§ Your objective
Use the column on GOP "Never Trumpers" to answer these.
1. Which candidate is the friend's former partner old enough to have voted for?
2. Which two politicians does the column say GOP voters backed?
3. What kind of country does the writer say we live in?

§ Passage for review
The Glasshouse Report: “Designed to Eliminate Frivolous Employee Lawsuits”

Thursday, September 22, 2016

Memo to GOP 'Never Trumpers': Reagan Isn't Rising From the Dead

By Town Hall., Sep 22, 2016 

A "never Trump" friend I've known since law school writes:

"My former partner is old enough to have voted for Barry Goldwater. And like me, he is pro-choice, pro-gay rights and libertarian, so there are some Neanderthal Republicans out there who are just too distasteful to vote for. So, like me, he often votes Libertarian. He does not see much about Donald Trump that resembles a traditional Republican."

For the millionth time, Trump is not a fiscal conservative. He is a populist. And his near-embrace by many evangelicals notwithstanding, New Yorker Trump with "New York values" is likely pro-choice and pro-gay marriage. The man doesn't even go to church. And speaking of "traditional Republicans": GOP voters backed Mitt "Romneycare" Romney and John "McCain-Feingold" McCain, but they draw the line at insufficiently conservative Trump?

Here's the problem. We live in a center-left country. Not center-right -- center-left. We talk the talk of low taxes and ending entitlements and terminating this or that social program -- until a fiscal conservative true believer proposes legislation to do just that.

§ Extracted entries
DFT results

Task: estimate the Boltzmann equation in r2SCAN result for tetragonal Ag2ZnSnTe4 (I-4).
Answer: off-diagonal share of the lattice thermal conductivity at 300 K from r2SCAN Boltzmann transport 4.71 %, lattice thermal conductivity anisotropy ratio κ_max/κ_min at 300 K (BTE, r2SCAN) 1.02, minimum principal component of κph(300 K) from the BTE at the r²SCAN level 1.66 W/m·K, r2SCAN average phonon linewidth-to-frequency ratio at 300 K 3.9 % and isotropic average of the lattice thermal conductivity tensor at 300 K (Boltzmann transport, r2SCAN meta-GGA) 1.69 W/m·K

Q: What does Boltzmann equation in r2SCAN give for hexagonal ScSnH (P-6m2)?
A: The off-diagonal share of the lattice thermal conductivity at 300 K from r2SCAN Boltzmann transport is 0.75 % and the r2SCAN average phonon linewidth-to-frequency ratio at 300 K is 2.2 %.

Task: estimate the Boltzmann equation in r2SCAN+rVV10 result for monoclinic HfW2O8 (C2/c).
Answer: off-diagonal share of the lattice thermal conductivity at 300 K from r2SCAN Boltzmann transport 14.00 %, lattice thermal conductivity anisotropy ratio κ_max/κ_min at 300 K (BTE, r2SCAN) 1.30, minimum principal component of κph(300 K) from the BTE at the r²SCAN level 2.56 W/m·K, ⟨Γ/ω⟩ (phonon BTE, r2SCAN, 300 K) 2.16 % and average κ_lat (r2SCAN+vdW, 300 K) 2.96 W/m·K

Q: What does Boltzmann equation in r2SCAN give for tetragonal CuMg2GaS4 (I-42m)?
A: The off-diagonal share of the lattice thermal conductivity at 300 K from r2SCAN Boltzmann transport is 2.72 %, the lattice thermal conductivity anisotropy ratio κ_max/κ_min at 300 K (BTE, r2SCAN) is 1.16, the minimum principal component of κph(300 K) from the BTE at the r²SCAN level is 5.88 W/m·K, the ⟨Γ/ω⟩ (phonon BTE, r2SCAN, 300 K) is 2.31 % and the directionally averaged lattice contribution to the thermal conductivity at 300 K (DFT, r2SCAN) is 6.5 W/m·K.

Q: What does Boltzmann equation in r2SCAN give for rhombohedral Mg3GeN3 (R-3)?
A: The off-diagonal share of the lattice thermal conductivity at 300 K from r2SCAN Boltzmann transport is 10.64 %, the lattice thermal conductivity anisotropy ratio κ_max/κ_min at 300 K (BTE, r2SCAN) is 1.17, the minimum principal component of κph(300 K) from the BTE at the r²SCAN level is 5.01 W/m·K, the ⟨Γ/ω⟩ (phonon BTE, r2SCAN, 300 K) is 3.13 % and the directionally averaged lattice contribution to the thermal conductivity at 300 K (DFT, r2SCAN) is 5.59 W/m·K.

Task: estimate the Boltzmann equation in r2SCAN result for monoclinic BaWN3 (P21/c).
Answer: off-diagonal share of the lattice thermal conductivity at 300 K from r2SCAN Boltzmann transport 7.78 %, lattice thermal conductivity anisotropy ratio κ_max/κ_min at 300 K (BTE, r2SCAN) 1.92, minimum principal component of κph(300 K) from the BTE at the r²SCAN level 2.01 W/m·K, ⟨Γ/ω⟩ (phonon BTE, r2SCAN, 300 K) 1.87 %, isotropic average of the lattice thermal conductivity tensor at 300 K (Boltzmann transport, r2SCAN meta-GGA) 3.12 W/m·K and direction-averaged κL (r2SCAN, 300 K, 20 nm grains) 1.68 W/m·K

Task: estimate the Boltzmann equation in r2SCAN+rVV10 result for NaSnN (P63mc).
Answer: off-diagonal share of the lattice thermal conductivity at 300 K from r2SCAN Boltzmann transport 0.49 %, lattice thermal conductivity anisotropy ratio κ_max/κ_min at 300 K (BTE, r2SCAN) 4.67, minimum principal component of κph(300 K) from the BTE at the r²SCAN level 4.56 W/m·K, ⟨Γ/ω⟩ (phonon BTE, r2SCAN, 300 K) 1.13 %, isotropic average of the lattice thermal conductivity tensor at 300 K (Boltzmann transport, r2SCAN meta-GGA) 15.72 W/m·K and mean phonon thermal conductivity κph at 300 K and 20 nm grain size calculated using r2SCAN with van der Waals corrections 5.62 W/m·K

Task: estimate the Boltzmann equation in r2SCAN result for monoclinic Sr2GeO4 (P21/c).
Answer: off-diagonal share of the lattice thermal conductivity at 300 K from r2SCAN Boltzmann transport 23.89 %, lattice thermal conductivity anisotropy κ_max/κ_min at 300 K (r2SCAN) 1.48, r2SCAN phonon thermal conductivity κph in the direction of poorest heat conduction at 300 K 1.68 W/m·K, r2SCAN average phonon linewidth-to-frequency ratio at 300 K 3.4 % and isotropic average of the lattice thermal conductivity tensor at 300 K (Boltzmann transport, r2SCAN meta-GGA) 2.00 W/m·K

Task: estimate the Boltzmann equation in r2SCAN result for tetragonal BaGe2P2 (P42mc).
Answer: off-diagonal share of the lattice thermal conductivity at 300 K from r2SCAN Boltzmann transport 6.55 %, lattice thermal conductivity anisotropy κ_max/κ_min at 300 K (r2SCAN) 1.01, r2SCAN phonon thermal conductivity κph in the direction of poorest heat conduction at 300 K 2.26 W/m·K, r2SCAN average phonon linewidth-to-frequency ratio at 300 K 1.8 % and isotropic average of the lattice thermal conductivity tensor at 300 K (Boltzmann transport, r2SCAN meta-GGA) 2.26 W/m·K

Q: What does Boltzmann equation in r2SCAN give for tetragonal Cu4TiTe4 (I-42m)?
A: The off-diagonal share of the lattice thermal conductivity at 300 K from r2SCAN Boltzmann transport is 2.15 %, the lattice thermal conductivity anisotropy ratio κ_max/κ_min at 300 K (BTE, r2SCAN) is 1.17, the minimum principal component of κph(300 K) from the BTE at the r²SCAN level is 3.40 W/m·K, the ⟨Γ/ω⟩ (phonon BTE, r2SCAN, 300 K) is 2.12 % and the directionally averaged lattice contribution to the thermal conductivity at 300 K (DFT, r2SCAN) is 3.79 W/m·K.

Task: estimate the Boltzmann equation in r2SCAN result for α-CaF2.
Answer: off-diagonal share of the lattice thermal conductivity at 300 K from r2SCAN Boltzmann transport 4.70 %, lattice thermal conductivity anisotropy ratio κ_max/κ_min at 300 K (BTE, r2SCAN) 1.00, minimum principal component of κph(300 K) from the BTE at the r²SCAN level 10.93 W/m·K, ⟨Γ/ω⟩ (phonon BTE, r2SCAN, 300 K) 2.62 % and directionally averaged lattice contribution to the thermal conductivity at 300 K (DFT, r2SCAN) 10.9 W/m·K
Experiment gives it a thermal conductivity of 10 W/(m K) (cubic).

Task: estimate the Boltzmann equation in r2SCAN result for MgZnTe2 (P-4m2).
Answer: off-diagonal share of the lattice thermal conductivity at 300 K from r2SCAN Boltzmann transport 0.00 %, lattice thermal conductivity anisotropy ratio κ_max/κ_min at 300 K (BTE, r2SCAN) 1.18, minimum principal component of κph(300 K) from the BTE at the r²SCAN level 10.63 W/m·K, ⟨Γ/ω⟩ (phonon BTE, r2SCAN, 300 K) 0.80 % and directionally averaged lattice contribution to the thermal conductivity at 300 K (DFT, r2SCAN) 11.9 W/m·K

§ Response to the exercise
1. Barry Goldwater.
2. Mitt Romney and John McCain.
3. A center-left country.